The first Wall Street
When Americans think of investment and finance, they think of Wall Street—though this was not always the case. During the dawn of the Republic, Philadelphia was the center of American finance. The first stock exchange in the nation was founded there in 1790, and around it the bustling thoroughfare known as Chestnut Street was home to the nation's most powerful financial institutions. The First Wall Street recounts the fascinating history of Chestnut Street and its forgotten role in the birth of American finance. According to Robert E. Wright, Philadelphia, known for its cultivation of liberty and freedom, blossomed into a financial epicenter during the nation's colonial period. The continent's most prodigious minds and talented financiers flocked to Philly in droves, and by the eve of the Revolution, the Quaker City was the most financially sophisticated region in North America.
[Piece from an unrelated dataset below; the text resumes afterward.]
Simulation summary

| crystal | space group | method | theoretical VBM–CBM gap [eV] |
|---|---|---|---|
| Hf5Zr5Ga6 | Amm2 | r2SCAN meta-GGA | 0.00 |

When BaPdAs2 (Cmcm, orthorhombic) is calculated with DFT (r2SCAN), the colour CIELAB (L*) is 72, the colour CIELAB (a*) is 7, the colour CIELAB (b*) is 12 and the colour CIELAB (C*) is 14. We ran DFT (r2SCAN) on ScZr2P2 (P4/mbm, tetragonal) and found that its colour CIELAB (L*) is 74, its colour CIELAB (a*) is -3, its colour CIELAB (b*) is 5 and its colour CIELAB (C*) is 6. We ran DFT (r2SCAN) on SrNiPdGe2 (I-4m2) and found that its colour CIELAB (L*) is 68, its colour CIELAB (a*) is 3, its colour CIELAB (b*) is -8 and its colour CIELAB (C*) is 9. We ran DFT (r2SCAN) on Hf2PdAu6 (C2/m, monoclinic) and found that its colour CIELAB (L*) is 76, its colour CIELAB (a*) is 1, its colour CIELAB (b*) is 2 and its colour CIELAB (C*) is 2. When Sc4Si2N (I4/mmm, tetragonal) is calculated with DFT (r2SCAN), the colour CIELAB (L*) is 74, the colour CIELAB (a*) is 0.00, the colour CIELAB (b*) is 8 and the colour CIELAB (C*) is 8. We ran DFT (r2SCAN) on Nb2Zn (P42/mnm, tetragonal) and found that its colour CIELAB (L*) is 83, its colour CIELAB (a*) is 1, its colour CIELAB (b*) is 6 and its colour CIELAB (C*) is 6. We ran DFT (r2SCAN) on NaSrB12 (Fm-3m, cubic) and found that its colour CIELAB (L*) is 38, its colour CIELAB (a*) is -3, its colour CIELAB (b*) is -24 and its colour CIELAB (C*) is 25. We ran DFT (r2SCAN) on ScAl3Ge3 (R-3, rhombohedral) and found that its colour CIELAB (L*) is 75, its colour CIELAB (a*) is 0.00, its colour CIELAB (b*) is -2 and its colour CIELAB (C*) is 2.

The First Wall Street reveals how the city played a leading role in the financing of the American Revolution and emerged from that titanic struggle with not just the wealth it forged in the crucible of war, but an invaluable amount of human capital as well. This capital helped make Philadelphia home to the Bank of the United States, the U.S. Mint, an active securities exchange, and several banks and insurance companies—all clustered in or around Chestnut Street. But as the decades passed, financial institutions were lured to New York, and by the late 1820s only the powerful Second Bank of the United States upheld Philadelphia's financial stature. But when Andrew Jackson vetoed its charter, he sealed the fate of Chestnut Street forever—and of Wall Street too. Finely nuanced and elegantly written, The First Wall Street will appeal to anyone interested in the history of the United States and the origins of its unrivaled economy.